It seems to me that because of a legal principle called "privity of
contract", the electronic publisher wants to ensure that the terms and
conditions in the license agreement are in fact effective.  Privity of
contract means that one can only obligate the person or institution -- ie
the library -- and not subsequent users -- ie the patron. Thus, if the
publisher has in its contract with the library that a patron can only make
one copy of any article in its database, and the patron makes 2 copies,
then the publisher has no right in the contract to sue the patron.

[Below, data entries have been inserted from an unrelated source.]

Predictions of a model fitted to DFT (not simulated directly):

| Compound | Symmetry | Method | Remark | Top optical phonon [cm⁻¹] |
|---|---|---|---|---|
| Mn5(AsO4)3Cl | I4/mcm | ML-r2SCAN+U | without LO-TO splitting | 900 |
| D019 Mg3Sn | - | ML-r2SCAN | without LO-TO splitting | 257 |
| IrSeF | P-1 | ML-r2SCAN+rVV10 | without LO-TO splitting | 393 |
| SrMn3Rh2SO10 | R-3 | ML-r2SCAN+U | without LO-TO splitting | 838 |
Estimates, from a fitted model

For each compound: ML-estimated melting temperature T_m [kelvin]; ML-estimated Young modulus [GPa]; ML-estimated formation energy [eV/atom]
PtLa3S2BrO12 = 1400 84 -2.46
CuAsS2 = 770 74 -0.27
CoBr3 = 500 23.3 -0.59
FeLi2I4 = 700 20.7 -0.98
rhombohedral Cl3GeK (No. 160) = 470 15.2 -1.48
CeCs3Br6 = 980 16.4 -2.17
NdSr2 = 1000 19.1 0.01
CuAlSiTe4 = 1100 53 -0.34
cubic ClSn (No. 225) = 480 23.3 -0.75
TiNiAg = 1400 148 -0.19
PdBr4 = 420 18.8 -0.26
Bi2Ag2TeSe3 = 990 46.8 -0.26
Cd0.91Ga0.09 = 530 47.3 0.00
TlGdTe2 = 1400 46.7 -1.16
Al2Fe = 1500 213 -0.30
NiSc2 = 1300 65 -0.38
Mg2O16Zr7 = 2400 236 -3.68
EuLaRb7I12 = 890 15.1 -1.73
Y3Rh5C2 = 1900 176 -0.69
EuBr3 = 880 28.8 -2.03
CePt2 = 2100 168 -1.05
CdLa3B3O10 = 1800 119 -3.14
CrCa4P2Br5 = 1300 44.7 -1.78
AuNa = 920 38.4 -0.28
MnAsPt = 1200 75 -0.46
HfLuC2 = 3200 312 -0.82
Cu2KBr3 = 610 21.2 -1.03
GaK = 800 20.7 -0.18
Eu2Cd2Si2PtSe9 = 1200 52 -1.07
HgBrF = 600 31.3 -1.07
CrAg2S4 = 860 31.1 -0.35
Ni2InCrNa = 1100 87 -0.07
# Machine-learning estimates for possibly hypothetical materials (not calculations)

- LaNiIn (Pnma): ML-DFT (PBEsol) shear modulus 25.5 GPa
- Sr₅La₂Pd₁₇ (P3̄m1): ML-r2SCAN meta-GGA shear modulus 32.6 GPa
- ScCu4As2 (P42/mnm): ML-r2SCAN meta-GGA shear modulus 44.6 GPa
- B₁₆S₁₇O₇ (Pm): ML-r2SCAN meta-GGA shear modulus 18.8 GPa
- SmNi₂Si₂ (I4/mmm): ML-r2SCAN meta-GGA shear modulus 78 GPa
- CsCuSnSe₃ (P312): ML-r²SCAN+rVV10 shear modulus 11.7 GPa
- Zr3Ni12In (P-4m2): ML-r2SCAN meta-GGA shear modulus 86 GPa
- Zn₂SiGeSb₂As₂ (P2₁): ML-r2SCAN meta-GGA shear modulus 38.2 GPa
- SrCaPt (R3m): ML-r2SCAN meta-GGA shear modulus 12.4 GPa
- BaRh₄As₂ (P4₂/mnm): ML-r2SCAN meta-GGA shear modulus 55 GPa
- Pb₂SiAs (P3̄m1): ML-r2SCAN meta-GGA shear modulus 18.0 GPa
- Sr₃Pt₄Si₂ (C2/m): ML-r2SCAN meta-GGA shear modulus 26.9 GPa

Estimates, from a fitted model

# ML-estimated static dielectric constant; ML-estimated Debye temperature θ_D [K]; ML-estimated highest Γ-point phonon frequency [THz]; ML-estimated thermal expansion coefficient α [10⁻⁶/K]
O10Pr2Rh3V: 15.0, 410, 22.6, 8.0
SbBiO3: 23.1, 240, 19.9, 13.0
DyO3Y: 16.8, 440, 18.6, 8.5
Rb4TeAs2O10: 7.7, 260, 27.2, 25.0
LiDyN4O12: 5.6, 290, 47.4, 24.1
CsNd0.9Pr0.1P2O7: 8.3, 310, 34.9, 15.3
Li2MgHfO4: 14.8, 550, 20.4, 13.8
monoclinic Ce2Br4.85Cl0.15 (P21/m): 9.0, 160, 5.78, 23.1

Ni(111) on top of Ti₂N(111) was studied in ML-r2SCAN+rVV10 (remark: this method failed a lab check), where its Young's contact angle equals 61 deg.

Estimates, from a fitted model

For each compound: ML-estimated band gap energy [eV]; ML-estimated dielectric constant
ZrNF: 3.14 18.8
AgAlS0.5Se1.5 (I-42d): 2.76 8.0
ZnW0.41Mo0.59O4: 3.47 11.0
GdAgS0.08Se1.92 (I41md): 1.61 18.0
Li5IO6: 4.16 10.5
SbSe0.96S0.04Br: 1.87 52
Dy3InO6: 4.40 12.0
Au0.06C3.94S2BrN2Cl (Pnma): 2.58 5.3
Fe2S2O7: 3.54 7.6
NaCr0.27Mn1.73O4: 1.35 11.1
Rb2As2Pd: 1.05 11.1
Cu0.55Ag0.4InTe1.7Se0.3: 0.87 12.2
K2Hg2.97Zn0.03Ge2S8 (C2): 2.66 12.5
Zr0.94Ti0.06ClO0.43: 0.67 12.2
Ir2Se3: 0.88 19.0
CsErTe3O8: 3.47 17.1
LiZnB0.94N0.06O3: 3.57 8.4
Ho3W(ClO2)3: 3.63 16.4
Mo0.5W0.5S0.62Se1.38: 1.68 13.0
Al4Zn2WS10: 2.57 9.7
GeS0.2Te0.8: 0.65 90
K0.98Na0.02As4F13: 6.02 7.5
GaSb2H15C5F4: 4.14 4.91
CsYSe2: 3.16 10.9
- NaBeN in P21/c, No. 14, for T = 300 K: ML-r2SCAN meta-GGA frequency below which heat is carried (90%) 474 cm-1
- LiTaWO6 in R3, No. 146, for T = 300 K: ML-r2SCAN meta-GGA frequency below which heat is carried (90%) 205 cm-1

However, if the publisher also enters into a contract with the patron,
then the publisher would have such a right.  Another way of achieving the
same goal is to obligate the library to ensure (if this is really
possible) that the patron only make one copy and therefore create a
contractual obligation on which the publisher can later take a legal

As long as the terms and conditions are consistent in the library and
patron agreements with the publisher, it may be more advantageous to a
library because they are then less legally obligated for the actions of
the patron (which is difficult to control.)


Lesley Ellen Harris
Copyright & New Media Lawyer
Editor:  Copyright & New Media Law:  For Librarians & Information Specialists

In a message dated 20/01/99 5:29:22 AM Pacific Standard Time,
ann.okerson@yale.edu writes:

<< Already this year I've seen two electronic information "deals" that
 require two levels of license.  That is, the institution (library)
 negotiates and signs a license with the provider AND then once the reader
 goes to the site to retrieve the information, he or she is asked to
 "click" to agree to a set of terms and conditions.  I.e., two license
 agreements are in play: one with the institution and one with each
 individual reader. Perhaps this has been happening to us all along, and
 I've only noticed this because of reading two such licenses within a few
 days.  The "click" is NOT the same as "dear reader, here you are and
 here are our working rules" -- rather, it is an attempt to create a
 legal agreement between the provider and the individual.
 In each case, the terms are reasonable enough, but I question that the
 readers fully understand the kinds of liabilities that they are accepting
 by clicking.  And, as we have heard/discussed ad nauseum, "click" licenses
 are also problematic in that there is no possibility for the reader to
 query or negotiate with a form on the web.
 In any case, it seems to me that the information provider's deal needs to
 be either with the INSTITUTION, who negotiates and accepts all the
 overarching responsibility for compliance with the license, OR with the
 READER, leaving the institution out of the relationship.  There is an
 incompatibility between asking for both.
 Comments please from you publishers, librarians, and lawyers out there?